PASSAGE TO READ ::
--------

MASTER RELATED AGREEMENT TO
FIRST RESTATED
MASTER DISTRIBUTION PLAN
(AIM INVESTMENT(R) LOGO) (CLASS A SHARES)
This Master Related Agreement (the "Agreement") is entered into in accordance
with Rule 12b-1 under the Investment Company Act of 1940, as amended (the "1940
Act") by each registered investment company, listed in Schedule A to this
Agreement (each individually referred to as a "Fund", or collectively, "Funds"),
severally, on behalf of each of the series of common stock or beneficial
interest, as the case may be, set forth in Schedule A to this Agreement (each, a
"Portfolio"), with respect to the Class A Shares of each such Portfolio listed
on Schedule A. This Agreement, being made between A I M Distributors, Inc.
("Distributors") and each Fund, on behalf of each applicable Portfolio, defines
the services to be provided by Distributors, or its designees, for which it is
to receive payments pursuant to the First Restated Master Distribution Plan
(Class A Shares) (the "Plan") adopted by each of the Funds. The Plan has been
approved by a majority of the directors/trustees ("Trustees") of each of the
Funds, including a majority of the Trustees who have no direct or indirect
financial interest in the operation of the Plan or this Agreement (the
"Dis-Interested Trustees"), by votes cast in person at a meeting called for the
purpose of voting on the Plan.

--------

Answer the following questions on the Master Related Agreement above.
(a) In accordance with which rule, and under which act, is it entered into?
(b) Between each Fund and which company is it made?
(c) How were the Trustees' votes approving the Plan cast?

DATASET RECORDS ::
--------

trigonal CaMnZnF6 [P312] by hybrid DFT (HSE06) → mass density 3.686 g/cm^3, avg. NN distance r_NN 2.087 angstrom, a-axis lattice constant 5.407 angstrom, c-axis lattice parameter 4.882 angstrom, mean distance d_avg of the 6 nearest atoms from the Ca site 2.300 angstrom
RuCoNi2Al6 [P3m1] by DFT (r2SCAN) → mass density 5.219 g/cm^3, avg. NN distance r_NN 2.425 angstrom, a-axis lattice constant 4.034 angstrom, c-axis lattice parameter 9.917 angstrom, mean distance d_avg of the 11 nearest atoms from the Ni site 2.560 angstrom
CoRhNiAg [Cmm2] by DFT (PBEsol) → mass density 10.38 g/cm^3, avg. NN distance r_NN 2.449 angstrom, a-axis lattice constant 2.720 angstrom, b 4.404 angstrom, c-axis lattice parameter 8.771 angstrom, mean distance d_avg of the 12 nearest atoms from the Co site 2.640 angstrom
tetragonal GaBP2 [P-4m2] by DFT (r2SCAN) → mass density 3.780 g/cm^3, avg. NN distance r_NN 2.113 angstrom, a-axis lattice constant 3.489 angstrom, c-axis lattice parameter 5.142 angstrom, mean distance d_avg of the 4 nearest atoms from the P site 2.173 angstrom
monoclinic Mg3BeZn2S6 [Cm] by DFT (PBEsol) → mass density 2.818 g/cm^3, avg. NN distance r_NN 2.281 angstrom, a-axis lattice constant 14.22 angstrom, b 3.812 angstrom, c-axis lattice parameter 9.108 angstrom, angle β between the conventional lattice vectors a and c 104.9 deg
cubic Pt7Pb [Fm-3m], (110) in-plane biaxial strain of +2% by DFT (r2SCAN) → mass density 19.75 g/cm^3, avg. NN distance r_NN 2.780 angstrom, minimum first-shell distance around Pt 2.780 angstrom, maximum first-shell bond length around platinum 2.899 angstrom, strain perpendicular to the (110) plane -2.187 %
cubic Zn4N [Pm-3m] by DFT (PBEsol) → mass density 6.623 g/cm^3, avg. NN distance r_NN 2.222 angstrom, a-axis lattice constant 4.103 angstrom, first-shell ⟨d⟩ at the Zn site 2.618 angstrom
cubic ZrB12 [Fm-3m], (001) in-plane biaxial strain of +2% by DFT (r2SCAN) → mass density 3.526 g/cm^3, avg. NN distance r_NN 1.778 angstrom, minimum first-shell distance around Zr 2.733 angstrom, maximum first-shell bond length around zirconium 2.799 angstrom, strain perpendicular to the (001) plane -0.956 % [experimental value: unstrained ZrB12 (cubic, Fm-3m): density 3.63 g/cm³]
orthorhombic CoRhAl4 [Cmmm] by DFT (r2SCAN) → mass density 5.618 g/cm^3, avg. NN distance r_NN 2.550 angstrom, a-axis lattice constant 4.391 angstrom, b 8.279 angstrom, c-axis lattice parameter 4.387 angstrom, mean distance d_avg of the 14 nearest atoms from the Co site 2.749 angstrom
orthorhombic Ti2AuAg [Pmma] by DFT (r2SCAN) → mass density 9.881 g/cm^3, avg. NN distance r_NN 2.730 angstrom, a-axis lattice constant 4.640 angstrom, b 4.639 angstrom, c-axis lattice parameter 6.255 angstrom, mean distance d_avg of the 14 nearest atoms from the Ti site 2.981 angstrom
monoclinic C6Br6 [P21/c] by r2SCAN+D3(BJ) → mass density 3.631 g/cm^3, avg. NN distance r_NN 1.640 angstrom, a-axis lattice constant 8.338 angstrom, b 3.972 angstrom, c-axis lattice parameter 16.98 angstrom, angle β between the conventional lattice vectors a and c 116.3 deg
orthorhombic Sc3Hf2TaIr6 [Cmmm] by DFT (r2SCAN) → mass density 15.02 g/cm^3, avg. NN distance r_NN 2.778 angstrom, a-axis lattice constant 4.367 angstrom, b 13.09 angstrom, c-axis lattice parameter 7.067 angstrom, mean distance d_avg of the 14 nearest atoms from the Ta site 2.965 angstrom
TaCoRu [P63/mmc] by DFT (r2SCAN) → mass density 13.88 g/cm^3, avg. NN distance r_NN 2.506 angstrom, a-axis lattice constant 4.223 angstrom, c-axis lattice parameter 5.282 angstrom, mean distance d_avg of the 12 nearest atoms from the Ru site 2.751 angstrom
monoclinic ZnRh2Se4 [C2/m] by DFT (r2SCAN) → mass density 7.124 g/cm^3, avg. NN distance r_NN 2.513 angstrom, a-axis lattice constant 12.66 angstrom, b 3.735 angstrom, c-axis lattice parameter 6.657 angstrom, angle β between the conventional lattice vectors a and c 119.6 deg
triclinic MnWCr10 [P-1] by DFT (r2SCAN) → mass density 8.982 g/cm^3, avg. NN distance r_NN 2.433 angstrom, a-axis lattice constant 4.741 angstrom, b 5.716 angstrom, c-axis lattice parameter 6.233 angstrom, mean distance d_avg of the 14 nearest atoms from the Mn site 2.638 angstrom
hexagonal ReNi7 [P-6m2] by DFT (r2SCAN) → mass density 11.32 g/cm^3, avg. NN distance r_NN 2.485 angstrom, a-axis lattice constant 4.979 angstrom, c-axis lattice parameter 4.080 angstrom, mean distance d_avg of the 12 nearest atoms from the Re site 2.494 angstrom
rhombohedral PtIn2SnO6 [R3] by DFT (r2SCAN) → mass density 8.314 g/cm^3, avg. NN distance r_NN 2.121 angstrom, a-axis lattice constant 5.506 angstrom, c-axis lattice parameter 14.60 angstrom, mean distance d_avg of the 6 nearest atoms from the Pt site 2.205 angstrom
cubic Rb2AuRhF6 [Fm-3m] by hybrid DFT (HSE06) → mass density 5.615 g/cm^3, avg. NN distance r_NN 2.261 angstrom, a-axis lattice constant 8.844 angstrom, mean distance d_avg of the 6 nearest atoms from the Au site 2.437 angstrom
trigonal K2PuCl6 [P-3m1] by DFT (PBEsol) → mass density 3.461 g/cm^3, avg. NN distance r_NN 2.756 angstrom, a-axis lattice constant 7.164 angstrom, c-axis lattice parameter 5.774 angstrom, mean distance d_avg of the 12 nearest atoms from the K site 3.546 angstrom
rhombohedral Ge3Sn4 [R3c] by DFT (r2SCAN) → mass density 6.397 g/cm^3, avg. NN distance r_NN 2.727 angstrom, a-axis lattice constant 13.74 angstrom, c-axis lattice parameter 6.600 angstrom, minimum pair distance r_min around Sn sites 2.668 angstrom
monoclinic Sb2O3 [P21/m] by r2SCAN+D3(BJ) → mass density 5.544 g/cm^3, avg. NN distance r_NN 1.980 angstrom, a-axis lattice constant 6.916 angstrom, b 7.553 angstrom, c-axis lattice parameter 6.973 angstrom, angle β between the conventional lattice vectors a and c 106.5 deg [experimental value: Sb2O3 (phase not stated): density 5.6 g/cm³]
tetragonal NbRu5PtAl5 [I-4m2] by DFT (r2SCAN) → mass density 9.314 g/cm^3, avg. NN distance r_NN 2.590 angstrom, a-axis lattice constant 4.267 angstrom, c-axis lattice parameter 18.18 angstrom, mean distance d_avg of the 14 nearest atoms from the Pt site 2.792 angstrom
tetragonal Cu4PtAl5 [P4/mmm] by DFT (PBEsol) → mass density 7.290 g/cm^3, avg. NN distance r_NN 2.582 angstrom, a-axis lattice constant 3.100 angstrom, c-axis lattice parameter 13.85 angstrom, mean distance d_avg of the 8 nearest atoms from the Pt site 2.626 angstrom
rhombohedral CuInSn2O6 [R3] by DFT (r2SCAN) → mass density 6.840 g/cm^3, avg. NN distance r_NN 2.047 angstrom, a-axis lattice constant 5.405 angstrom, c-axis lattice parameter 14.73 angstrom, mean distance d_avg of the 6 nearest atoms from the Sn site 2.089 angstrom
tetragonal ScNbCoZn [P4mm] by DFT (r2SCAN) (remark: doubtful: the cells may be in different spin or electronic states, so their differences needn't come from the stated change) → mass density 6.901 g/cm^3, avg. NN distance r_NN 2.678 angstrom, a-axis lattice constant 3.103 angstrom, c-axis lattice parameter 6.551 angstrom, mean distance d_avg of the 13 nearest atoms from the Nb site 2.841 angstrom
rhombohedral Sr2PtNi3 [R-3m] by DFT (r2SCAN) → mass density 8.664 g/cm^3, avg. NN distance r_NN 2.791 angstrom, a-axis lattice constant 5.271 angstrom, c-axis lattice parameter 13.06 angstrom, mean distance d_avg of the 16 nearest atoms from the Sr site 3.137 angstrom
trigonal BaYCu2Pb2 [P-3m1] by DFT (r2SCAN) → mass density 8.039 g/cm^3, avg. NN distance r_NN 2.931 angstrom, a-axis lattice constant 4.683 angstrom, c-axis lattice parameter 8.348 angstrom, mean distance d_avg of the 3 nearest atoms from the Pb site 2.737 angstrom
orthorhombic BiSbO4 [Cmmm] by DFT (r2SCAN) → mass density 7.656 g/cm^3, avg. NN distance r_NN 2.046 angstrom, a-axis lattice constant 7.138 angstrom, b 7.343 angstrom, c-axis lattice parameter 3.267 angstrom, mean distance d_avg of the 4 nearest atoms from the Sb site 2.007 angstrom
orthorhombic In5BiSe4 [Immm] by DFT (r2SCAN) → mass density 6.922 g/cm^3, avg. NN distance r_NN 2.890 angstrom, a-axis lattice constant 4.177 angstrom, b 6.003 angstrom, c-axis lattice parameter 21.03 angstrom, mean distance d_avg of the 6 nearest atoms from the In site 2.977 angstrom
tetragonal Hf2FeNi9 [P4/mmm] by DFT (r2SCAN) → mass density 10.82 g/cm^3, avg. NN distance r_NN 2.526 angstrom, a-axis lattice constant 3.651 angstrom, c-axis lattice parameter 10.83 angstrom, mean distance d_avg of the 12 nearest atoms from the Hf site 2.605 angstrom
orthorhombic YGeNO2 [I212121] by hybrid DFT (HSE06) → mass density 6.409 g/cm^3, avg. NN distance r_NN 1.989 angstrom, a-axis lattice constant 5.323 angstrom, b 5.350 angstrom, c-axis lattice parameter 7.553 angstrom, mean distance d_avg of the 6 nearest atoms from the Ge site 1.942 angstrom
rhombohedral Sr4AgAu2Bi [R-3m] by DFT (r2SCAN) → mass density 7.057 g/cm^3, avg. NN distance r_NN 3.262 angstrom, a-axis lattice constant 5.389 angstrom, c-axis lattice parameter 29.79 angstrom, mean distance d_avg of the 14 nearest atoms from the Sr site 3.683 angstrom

--------

SOLUTION FOR THIS EXERCISE ::
(a) Rule 12b-1 under the Investment Company Act of 1940, as amended.
(b) A I M Distributors, Inc.
(c) In person, at a meeting called for the purpose of voting on the Plan.